Why everyone is talking about Donald Trump, Carly Fiorina and almost no one else

Despite reports of Donald Trump’s demise during last week’s GOP debate, the polls show that he certainly didn’t self destruct. In fact, he gained ground.

The NBC/Survey Monkey poll, which was conducted online during for the 24 hours from Friday evening into Saturday, showed Trump well on top of the field with 23 percent and Ted Cruz in second play with 13 percent. The PPP poll out of Iowa released Monday also has Trump in the lead with 19 percent support, well ahead of neurosurgeon Ben Carson with 12 percent and Wisconsin Gov. Scott Walker with 11 percent.

Many said that the NBC/Survey Monkey poll may not be as methodologically sound as some other polls. An examination of it by both myself and Pat Caddell – we have a combined 90 years of experience in survey research – led us both to conclude that the results were nothing else but credible, and at the very least are indicative of broad trends which show Trump continuing to hold onto the bulk of his support and remain a polarizing figure. The PPP poll bears this out.

The results also revealed former Hewlett-Packard CEO Carly Fiorina gaining support. Fiorina was widely agreed upon as the “winner” of the 5 pm debate – 22 percent said she won the debate – and many even touted her as having won both debates that night, with the shadow of her high quality performance earlier in the evening looming over the prime time show. Fiorina’s is climbing the polls in Iowa: she now garners 10 percent support and is in the top five as well as boasting a 56/15 approval rating as compared to 30/15 in April.

The American people, if not sympathizing with the specifics that Trump is saying, sympathize with a straight-talking billionaire who tells the truth as he knows it without political artifice or political correctness.

Indeed, in the wake of the debate, everyone is talking about Trump and Fiorina and very few others, if any.

Over on the Democratic side, the poll evidence in the last couple of weeks shows Hillary Clinton trending down and Bernie Sanders trending up, whether it be in national polling or state polling. In Iowa, Sanders stands at 25 percent to Clinton’s 52 percent, gaining substantial ground. As for the national polls, Monmouth’s latest has Clinton with a 36-point advantage over Sanders, which is substantive, but used to be upwards of 50 points over the entire field. Furthermore, Sanders has polled within six points of Clinton in New Hampshire.

What does this all mean?

Quite simply, the American people are angry and they are looking for change. They remain looking for straight talk and every time, particularly on the Republican side, that Donald Trump is dismissed, he has shown an ability and credibility, whether it be his comments about Mexicans, his comments about John McCain, or his more controversial comments generally in the debate and after.
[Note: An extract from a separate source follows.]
With a learned potential, harmonic, on a structure that the potential relaxed and DFT didn't, we obtain for trigonal Zr3Hf6CsN12 in P31m, #157 a lowest Γ-point optical phonon frequency from a machine-learned potential (negative if imaginary) of 27 cm^-1, a maximum phonon frequency at Γ from a machine-learned interatomic potential (no NAC) of 706 cm^-1, a phonon ω_min over cell-doubling q (ML potential, < 0 if imaginary) of 7 cm^-1, an imaginary soft-mode frequency from an ML potential (most negative value, 0 if none) of 0 cm^-1, a maximum phonon frequency (machine-learning potential) of 730 cm^-1 and an average phonon frequency from a machine-learning interatomic potential of 344 cm^-1.

With DFT-HSE06, we obtain for hexagonal Al2HgSe2 in P-6m2, #187 a theoretical minimum direct band gap of 1.77 eV and a theoretical energy gap including spin-orbit interaction of 1.72 eV.

Calculations on the (100) facet of orthorhombic HgBaSe2 in Pca21, #29 with DFT-r2SCAN yield a surface energy γ of 0.33 J/m².

Calculations on CdInBr3 in Cmcm with r²SCAN+rVV10 yield a G of 11 GPa and an elastic modulus of 29 GPa.

With r²SCAN+rVV10, we obtain for rhombohedral La9C48O8 in R-3m, #166 a theoretical density of 4.17 g/cc, a decomposition energy ΔEd (compound minus competing phases) of 37 meV per atom, an energy of cohesion of 7.42 eV per atom and a DOS(EF) of 0.29 per eV per atom.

The American people, if not sympathizing with the specifics that Trump is saying, sympathize with a straight-talking billionaire who tells the truth as he knows it without political artifice or political correctness.

Similarly on the Democratic side, there is a sense in the electorate that the game is rigged. To be sure the prescription is a very different one. There is a desire for redistribution rather than free markets, a desire for inclusive politics, rather than more particularistic politics, but make no mistake about it, the electorate is sending a loud message.

A year ago, Pat Caddell did a “Mr. Smith goes to Washington” poll, which showed that an independent or a fresh face seeking to upset the existing political arrangements would have broad appeal to as many as 70 percent of the American electorate.

Polling I’ve done for a group called, “Change the Rule,” led by Peter Ackerman, has shown that close to a record high of 62 percent of Americans wans an independent on the ballot and over 80 percent believe that the debate rules need to be changed to include more than the top two candidates in a much more open and inclusive fashion than what currently exists.

Americans are increasingly rejecting dynastic politics and are looking for fresh faces, new ideas, new approaches and yes, even new parties.

The Donald Trump phenomenon may not last and Bernie Sanders most likely not be the Democratic nominee, but it would be a profound mistake not to understand that American politics is being upended, much like politics in Europe has also been. The only difference is that our system does not easily accommodate the kind of protests we are seeing widely and broadly in the electorate.